NTT researchers have developed what is now the world's fastest transistor, operating at 350 GHz. With a 3 ps gate delay, the transistors could be used to create digital circuits for telecommunications networks that could operate in excess of 100 Gb/sec. That's 10 times faster than today's standard. Full details will be provided at the upcoming International Electron Devices Meeting (IEDM), to be held Dec. 6-9 in San Francisco, Calif.

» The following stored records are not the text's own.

We ran DFT (r2SCAN) on ordered In0.5Ga0.5P [P-4m2, #115] and found that its calculated band gap is 1.44 eV. In the lab, In0.5Ga0.5P (alloy, F-43m) shows a band gap of 1.9 eV (298 K, direct, disordered, lattice-matched to GaAs, spectroscopic ellipsometry).
We ran DFT (PBEsol) on K2HgF4 [I4/mmm] and found that its density is 4.309 g/cm³, its mean distance to the nearest neighbour is 2.319 Å, its lattice constant a is 4.581 Å, its lattice constant c is 13.03 Å and its mean distance from the K site to its 9 nearest neighbours is 3.024 Å.
We ran DFT (PBEsol) on FeCo2Ni [P4/mmm] (+1% biaxial strain in the (100) plane, other dimensions held) and found that its net moment is 1.61 μB/atom.
When As2 B1 Ga4 Sb3 [R3m, #160] is calculated with vdW-DF-cx (remark: doubtful: it includes the strain energy of another functional's geometry), the energy of formation is -0.03 eV/atom.
We ran DFT (PBE) on C1 Ge3 Si4 [P-43m, #215] ((111)-plane biaxial strain: +3%, cell clamped out of plane) and found that its calculated band gap is 0.00 eV.
When Al1 B7 N8 [Imm2, #44] is calculated with PET-OMat-S (machine-learned potential) (remark: doubtful: it includes the strain energy of another functional's geometry), the energy of formation is -1.02 eV/atom.
We ran DFT (PBEsol) on Heusler Ru2FeSn and found that its density of states within about 0.2 eV of the Fermi level is 0.597 states/eV per atom, its mean Fermi velocity is 3.561 10⁵ m/s, its spin polarisation near the Fermi level is 56.74 % and its largest spin moment on one atom is 3.103 μB. Experimentally, it has an ordered moment of 3.16 μB (for Fe, 15 K, neutron powder diffraction).
We ran DFT (PBE) on Ca1 F4 Mg1 [P4/mmm, #123] and found that its calculated smallest direct gap is 6.238 eV.
We ran DFT (r2SCAN) on Co1 Mo2 Ru1 [P3m1, #156] and found that its density of states within about 0.2 eV of the Fermi level is 0.811 states/eV per atom, its mean Fermi velocity is 4.061 10⁵ m/s, its spin polarisation near the Fermi level is -12.89 % and its largest spin moment on one atom is 1.559 μB.
When ferroelectric LiNbO3 ((0001) in-plane biaxial strain of +1.5%) is calculated with SCAN, the calculated smallest direct gap is 3.895 eV. Measurements on unstrained LiNbO3 (R3c) find a smallest direct gap of 4.0 eV (single crystal, 298 K, direct transition).
We ran PBE+D4 on ordered In0.25Ga0.75N [P3m1, #156] (-1% uniaxial strain parallel to [0001]) and found that its energy relative to the unstrained cell is 1.202 meV/atom and its uniaxial stress, positive in tension is -2.988 GPa.
We ran PBE+D3(BJ) on hcp Cu [P63/mmc, #194] ((0001)-plane biaxial strain: +1.6%, cell clamped out of plane) (remark: doubtful) and found that its mean in-plane stress, positive in tension is 6.421 GPa.
When F3 N3 Sc4 [C2, #5] is calculated with DFT (r2SCAN), the calculated smallest direct gap is 2.548 eV.
We ran PBE0 on cubic InP [F-43m, #216] and found that its calculated smallest direct gap is 1.906 eV. When it is measured, the band gap is 1.42 eV.
When MgSnSeTe [P-6m2] (at 1 GPa) is calculated with DFT-LDA, the volume is 33.7 Å³/atom.
We ran DFT-LDA on Ba1 O4 Sn3 [Cm, #8] (remark: doubtful) and found that its hole mass (harmonic mean over directions) is 1.261 m_e.
We ran DFT (PBEsol) on SrTiGeO5 [P21/c] (-1.2% biaxial strain in the (001) plane) and found that its calculated smallest direct gap is 3.106 eV.
When K2 S6 Sb2 Ti1 [P-3, #147] is calculated with DFT (PBE) (remark: doubtful: it includes the strain energy of another functional's geometry), the energy of formation is -0.88 eV/atom.
We ran DFT (PBE) on C1 O3 Tl2 [P63/mcm, #193] and found that its calculated smallest direct gap is 1.005 eV.
We ran HSE03 on ordered ZnS0.625Se0.375 [P3m1, #156] and found that its calculated band gap is 2.45 eV.
When Fe4Ni [Fmmm] (-1% biaxial strain in the (001) plane) is calculated with DFT (PBEsol), the lattice constant a is 2.808 Å, the lattice constant b is 3.865 Å, the lattice constant c is 19.72 Å, the density is 8.754 g/cm³, the mean distance to the nearest neighbour is 2.389 Å and the shortest distance from Ni to its first shell of neighbours is 2.389 Å.
We ran PBE+D3(BJ) on B1 Ga1 P2 [P3m1, #156] ((0001) in-plane biaxial strain of -1.6%) and found that its volume is 15.4 Å³/atom.
When Hf1 O6 Pb2 Ti1 [P4/mmm, #123] (external pressure of 2 GPa) is calculated with DFT (PBEsol), the volume is 13.0 Å³/atom.
We ran DFT (r2SCAN) on Cd3SeTe2 [P3m1] and found that its mean electron mass is 0.10 m_e.
When hexagonal Ge2Bi2Te5 [P-3m1, #164] ((0001) in-plane biaxial strain of -0.5%) is calculated with DFT-LDA, the calculated smallest direct gap is 0.373 eV.
When Ir1 Nd4 Ni6 Si6 [Im-3m, #229] is calculated with DFT (PBE), the energy of formation is -0.63 eV/atom.
When Mg1 Os2 Sc1 Y4 [R-3m, #166] is calculated with PET-OMat-S (machine-learned potential), the bulk modulus is 78 GPa.
We ran PET-OMat-S (machine-learned potential) on B1 NbC ((001) in-plane biaxial strain of +2.25%) (remark: without LO-TO splitting) and found that its top optical phonon is 510 cm-1. In experiments on unstrained NbC (Fm-3m), the zone-centre TO phonon is 17 THz (zone-centre optical mode, TO and LO not distinguished).
We ran DFT-LDA on Cd2Mn3O8 [C2/m] (-3% biaxial strain in the (010) plane) and found that its largest spin moment on one atom is 2.652 μB and its mean in-plane stress, positive in tension is -9.632 GPa.
When GaAlSb2 [C2/m] (-1% biaxial strain in the (001) plane) is calculated with PET-OMAD-S (machine-learned potential), the energy relative to the unstrained cell is 1.103 meV/atom and the mean in-plane stress, positive in tension is -0.784 GPa.
We ran DFT (PBEsol) on chalcopyrite MgGeAs2 (in the unit cell of MgSiAs2) and found that its calculated smallest direct gap is 0.921 eV.
When Mo1 Nb1 O8 Ti1 V1 [Cm, #8] is calculated with DFT (PBE) (remark: doubtful: it includes the strain energy of another functional's geometry), the energy of formation is -2.44 eV/atom.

NTT achieved the new speed record with an indium phosphide (InP) high electron mobility transistor (HEMT), shown in Figure 1. The InP HEMT was lattice-matched to a InP substrate. The 350 GHz cutoff frequency is the highest value achieved by any kind of three-terminal device, according to NTT. If short channel effects are suppressed by reducing the barrier and/or channel thickness, it could be possible to achieve a 400 GHz cutoff frequency.

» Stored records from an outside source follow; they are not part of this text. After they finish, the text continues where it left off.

{"formula": "manganese sulfide (MnS)", "sg": "F-43m", "case": "at 2 GPa", "xc": "DFT (LDA)", "remark": "doubtful: it includes the strain energy of another functional's geometry", "enthalpy relative to the NiAs-type phase [meV atom⁻¹]": 499.1}
{"formula": "HfTiW2Mo2", "sg": "Imm2", "case": "+1% biaxial strain in the (001) plane", "xc": "AM05", "density of states within about 0.2 eV of the Fermi energy [states/eV per atom]": 0.491}
{"formula": "ordered Zr0.5Ti0.5Se2", "sg": "P2/m", "case": "-1.5% biaxial strain in the (100) plane", "xc": "r²SCAN+D3(BJ)", "remark": "doubtful", "density of states within about 0.2 eV of the Fermi energy [states/eV per atom]": 0.101}
{"formula": "Au2CoInSb", "sg": "P3m1", "xc": "DFT (r2SCAN)", "magnetic moment [μB per atom]": 0.41}
{"formula": "N3Sc2Y", "sg": "Immm", "xc": "DFT-PBEsol", "lowest ω_opt(Γ) (< 0 if imaginary) [1/cm]": 148.7}
{"formula": "Cd2GeO8Sn2", "sg": "C2/m", "xc": "DFT-PBEsol", "remark": "doubtful", "hole conductivity effective mass (directional harmonic mean) [m_0]": 1.272}
{"formula": "ordered NaIn0.5Al0.5", "sg": "F-43m", "xc": "DFT-PBEsol", "remark": "without LO-TO splitting", "highest optical phonon frequency at Γ [1/cm]": 203}
{"formula": "WPCl", "sg": "P-6m2", "xc": "LDA (VWN)", "density of states within about 0.2 eV of the Fermi energy [states/eV per atom]": 0.679}
{"formula": "Sn5GePb4", "sg": "Imm2", "xc": "PET-MAD-S 1.6 (machine-learned potential)", "bulk modulus [GPa]": 39}
{"formula": "LaLuO3", "sg": "P3m1", "case": "+1% biaxial strain in the (0001) plane", "xc": "DFT-PBEsol", "average volume per atom [Å³/atom]": 14.4}
{"formula": "SrCaNCl", "sg": "R3m", "xc": "DFT-PBE", "remark": "without LO-TO splitting", "highest optical phonon frequency at Γ [1/cm]": 397}
{"formula": "orthorhombic CKNS", "xc": "DFT-PBEsol", "ΔH_f [eV per atom]": -0.43, "experiment": "formation enthalpy = -47 kcal/mol (298 K)"}
{"formula": "SSeSn", "sg": "P6_3mc", "case": "+1.6% biaxial strain in the (0001) plane, other dimensions held", "xc": "DFT (LDA)", "calculated minimum direct band gap [eV]": 0.723}
{"formula": "Cu4N4Sn", "sg": "P-43m", "xc": "PET-OMat-S (machine-learned potential)", "bulk modulus [GPa]": 142}
{"formula": "O6PbRuSrZr", "sg": "Pmmm", "xc": "SevenNet-0 (machine-learned potential)", "lowest ω_opt(Γ) (< 0 if imaginary) [1/cm]": -198.6}
{"formula": "Cu5NiSn2", "sg": "Pm", "case": "-0.8% uniaxial strain along [001]", "xc": "PET-OMat-S (machine-learned potential)", "strain energy [meV atom⁻¹]": 0.336, "uniaxial tensile stress (negative in compression) [GPa]": -1.008}
{"formula": "ordered SnSe0.5Te0.5", "sg": "P4/mmm", "case": "on the lattice of Ge2SeTe", "xc": "DFT (r2SCAN)", "⟨d_NN⟩ [Å]": 2.903, "⟨d_NN⟩ (Sn site, 6-fold coordination) [Å]": 2.903}
{"formula": "CaIrO3-type sodium magnesium fluoride", "case": "started as Cmc21", "xc": "DFT (r2SCAN)", "calculated band gap E_g [eV]": 7.91}
{"formula": "strontium hexaboride (SrB6)", "sg": "Pm-3m", "case": "-0.8% uniaxial strain along [110]", "xc": "DFT-PBEsol", "average volume per atom [Å³/atom]": 10.4}
{"formula": "CuSn2", "sg": "Fm-3m", "xc": "PBE+D3(BJ)", "average volume per atom [Å³/atom]": 21.9}
{"formula": "ordered Hf0.4Ti0.6N", "sg": "Immm", "case": "+1.6% biaxial strain in the (001) plane, other dimensions held", "xc": "CHGNet 0.3.0 (machine-learned potential)", "strain energy [meV atom⁻¹]": 7.725, "average in-plane stress (tensile positive) [GPa]": 7.232}
{"formula": "cubic PbZrO3", "sg": "Pm-3m", "xc": "BLYP", "remark": "doubtful", "hole conductivity effective mass (directional harmonic mean) [m_0]": 1.652}
{"formula": "RuCo4Si10", "sg": "Immm", "xc": "DFT-PBE", "remark": "without LO-TO splitting", "highest optical phonon frequency at Γ [1/cm]": 411}
{"formula": "AuGaTe2", "sg": "P3m1", "xc": "DFT-PBE", "density of states within about 0.2 eV of the Fermi energy [states/eV per atom]": 0.321, "mean Fermi speed [10⁵ m/s]": 3.353}
{"formula": "NiPtSi2", "sg": "Pmc2_1", "case": "-2.4% uniaxial strain along [010]", "xc": "DFT-PBEsol", "lattice parameter a [Å]": 3.494, "lattice parameter b [Å]": 5.638, "lattice parameter c [Å]": 5.369, "crystallographic density D_x [g/cm3]": 9.732, "⟨d_NN⟩ [Å]": 2.306, "shortest Ni–neighbor distance in the first coordination shell [Å]": 2.276}
{"formula": "C3Ge2Si5", "sg": "I-4m2", "case": "+3.6% uniaxial strain along [001]", "xc": "DFT-PBE", "density of states within about 0.2 eV of the Fermi energy [states/eV per atom]": 0.239, "uniaxial tensile stress (negative in compression) [GPa]": 5.275}
{"formula": "N2TaW", "sg": "Imm2", "xc": "DFT-PBE", "ΔH_f [eV per atom]": -0.64}
{"formula": "boron arsenide (BAs)", "sg": "P6_3/mmc", "case": "+1.5% biaxial strain in the (0001) plane", "xc": "rev-vdW-DF2", "strain energy [meV atom⁻¹]": 10.60, "average in-plane stress (tensile positive) [GPa]": 6.026}
{"formula": "Ruddlesden-Popper strontium orthotitanate", "case": "-0.75% biaxial strain in the (100) plane", "xc": "DFT-PBEsol", "strain energy [meV atom⁻¹]": 1.439, "average in-plane stress (tensile positive) [GPa]": -2.315}
{"formula": "CdCo2Fe", "sg": "Fm-3m", "xc": "DFT-PBE", "lowest ω_opt(Γ) (< 0 if imaginary) [1/cm]": 169.4}
{"formula": "ordered In0.5Ga0.5N", "sg": "Pmn2_1", "case": "-2% biaxial strain in the (001) plane", "xc": "PET-OMat-S (machine-learned potential)", "strain energy [meV atom⁻¹]": 11.12, "average in-plane stress (tensile positive) [GPa]": -6.671}
{"formula": "HfPtS4", "sg": "P2/m", "xc": "DFT-PBE", "remark": "doubtful: it includes the strain energy of another functional's geometry", "ΔH_f [eV per atom]": -0.89}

The transistor was fabricated with a 30 nm gate (Fig. 2), the smallest gate yet achieved for InP-based HEMTs, using a fullerene-incorporated nanocomposite electron beam resist.

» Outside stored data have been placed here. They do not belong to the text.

DFT results

Cr3Si-type Nb3Sb, (1 0 0) face
functional: the study of adsorption in HSE06 (starting from r2SCAN's structures)
adsorption energy E_ads of S at the HSE06 level: -3.09 eV

Cu2BeSnTe4 (#121), (1 1 2) face
functional: the study of adsorption in HSE06 (starting from r2SCAN+rVV10's structures)
adsorption energy E_ads of S at the HSE06 level: 0.39 eV

CaHg2Te3 (#9), (0 1 0) face
functional: the study of adsorption in HSE06 (starting from r2SCAN+rVV10's structures)
adsorption energy E_ads of S at the HSE06 level: 0.24 eV

Y2SiTe (#166), (10-14) face
functional: the study of adsorption in HSE06 (starting from r2SCAN+rVV10's structures)
adsorption energy E_ads of S at the HSE06 level: -1.86 eV

Pt4Cu3Al (I4/mmm), (114) surface
functional: the study of adsorption in HSE06 (starting from r2SCAN's structures)
adsorption energy E_ads of S at the HSE06 level: -1.244 eV

K5GeAs3 (Pnma), (100) surface
functional: the study of adsorption in HSE06 (starting from r2SCAN's structures)
adsorption energy E_ads of S at the HSE06 level: -1.24 eV

ZrNi4In (#216), (1 0 0) face
functional: the study of adsorption in HSE06 (starting from r2SCAN's structures)
adsorption energy E_ads of S at the HSE06 level: -2.34 eV

SrLa2Se4 (#122), (1 0 0) face
functional: the study of adsorption in HSE06 (starting from r2SCAN's structures)
adsorption energy E_ads of S at the HSE06 level: 0.04 eV

Pd3Ge (I4/mcm), (211) surface
functional: the study of adsorption in HSE06 (starting from r2SCAN's structures)
adsorption energy E_ads of S at the HSE06 level: -1.253 eV

BaPtAs2 (#63), (0 1 0) face
functional: the study of adsorption in HSE06 (starting from r2SCAN's structures)
adsorption energy E_ads of S at the HSE06 level: -0.079 eV

In2ZrSe3 (#11), (1 0 0) face
functional: the study of adsorption in HSE06 (starting from r2SCAN+rVV10's structures)
adsorption energy E_ads of S at the HSE06 level: 0.26 eV

Sc10Te19 (P42/n), (100) surface
functional: the study of adsorption in HSE06 (starting from r2SCAN+rVV10's structures)
adsorption energy E_ads of S at the HSE06 level: -0.45 eV

Cu33Ag7 (P1), (001) surface
functional: the study of adsorption in HSE06 (starting from r2SCAN's structures)
adsorption energy E_ads of S at the HSE06 level: -1.342 eV

orthorhombic zinc tin nitride (#33), (0 1 0) face
functional: the study of adsorption in HSE06 (starting from r2SCAN+rVV10's structures)
adsorption energy E_ads of S at the HSE06 level: -0.31 eV

BeTe (beryllium telluride) (#216), (1 1 0) face
functional: the study of adsorption in HSE06 (starting from r2SCAN's structures)
adsorption energy E_ads of S at the HSE06 level: 0.34 eV

La3InTe6 (Pnnm), (010) surface
functional: the study of adsorption in HSE06 (starting from r2SCAN+rVV10's structures)
adsorption energy E_ads of S at the HSE06 level: -0.84 eV

ThCu4Ag (F-43m), (110) surface
functional: the study of adsorption in HSE06 (starting from r2SCAN's structures)
adsorption energy E_ads of S at the HSE06 level: -2.223 eV

Ag3BiSe4 (#12), (0 0 1) face
functional: the study of adsorption in HSE06 (starting from r2SCAN+rVV10's structures)
adsorption energy E_ads of S at the HSE06 level: 0.16 eV

Ca2Ge (Pnma), (001) surface
functional: the study of adsorption in HSE06 (starting from r2SCAN+rVV10's structures)
adsorption energy E_ads of S at the HSE06 level: -2.19 eV

Zr5TiN6 (#12), (1 0 1) face
functional: the study of adsorption in HSE06 (starting from r2SCAN's structures)
adsorption energy E_ads of S at the HSE06 level: -3.18 eV

CaIrGa3 (Pm-3m), (110) surface
functional: the study of adsorption in HSE06 (starting from r2SCAN's structures)
adsorption energy E_ads of S at the HSE06 level: -1.965 eV

CaZrPt2As2 (#194), (10-14) face
functional: the study of adsorption in HSE06 (starting from r2SCAN's structures)
adsorption energy E_ads of S at the HSE06 level: -1.753 eV

lautite (CuAsS), (1 0 0) face
functional: the study of adsorption in HSE06 (starting from r2SCAN's structures)
adsorption energy E_ads of S at the HSE06 level: 0.77 eV

3C-silicon carbide (#216), (1 1 0) face
functional: the study of adsorption in HSE06 (starting from r2SCAN's structures)
adsorption energy E_ads of S at the HSE06 level: -1.42 eV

Fig. 1. Operating at 350 GHz, this indium phosphide (InP)-based HEMT transistor is the fastest three-terminal device ever demonstrated. Details will be presented by NTT researchers at IEDM in December.

Fig. 2. NTT's InP HEMT has a 30 nm-long gate, the smallest achieved for that type of device. The InP transistor is lattice-matched to an InP substrate.

In a pre-print of a paper provided by conference organizers, the NTT researchers described how the electron beam resist they developed was the most critical part of the achievement. With EB resists, thinner is better for high resolution, but thin resists, in general, can cause profile control problems during subsequent etch steps, leading to higher resistivity. Resolution is further limited by the need to use T-shaped gates in order to reduce gate resistance.

At NTT, the researchers patterned the bottom of the T-shaped gate by electron beam (EB) lithography and then photolithography. This process makes it possible to use a single-layer EB resist. For the EB resist, ZEP-250 was used for the base resist and mixed with 10-wt% fullerene molecules (C₆₀ and C₇₀). This 'nanocomposite'' resist provides enhanced dry etching resistance without degradation of resolution, the researchers said. The gate patterns are replicated on a SiO₂/SiN layer by reactive ion etching.

The epitaxial layer was grown by MOCVD on InP substrates. The structure consists of, from bottom to top, InAlAs buffer (200 nm), InGaAs channel (15 nm), InAlAs spacer (3 nm), Si planar doping, InAlAs barrier (10 nm), InP etch-stopper (6 nm) and n⁺-doped InAlAs/InGaAs cap layers.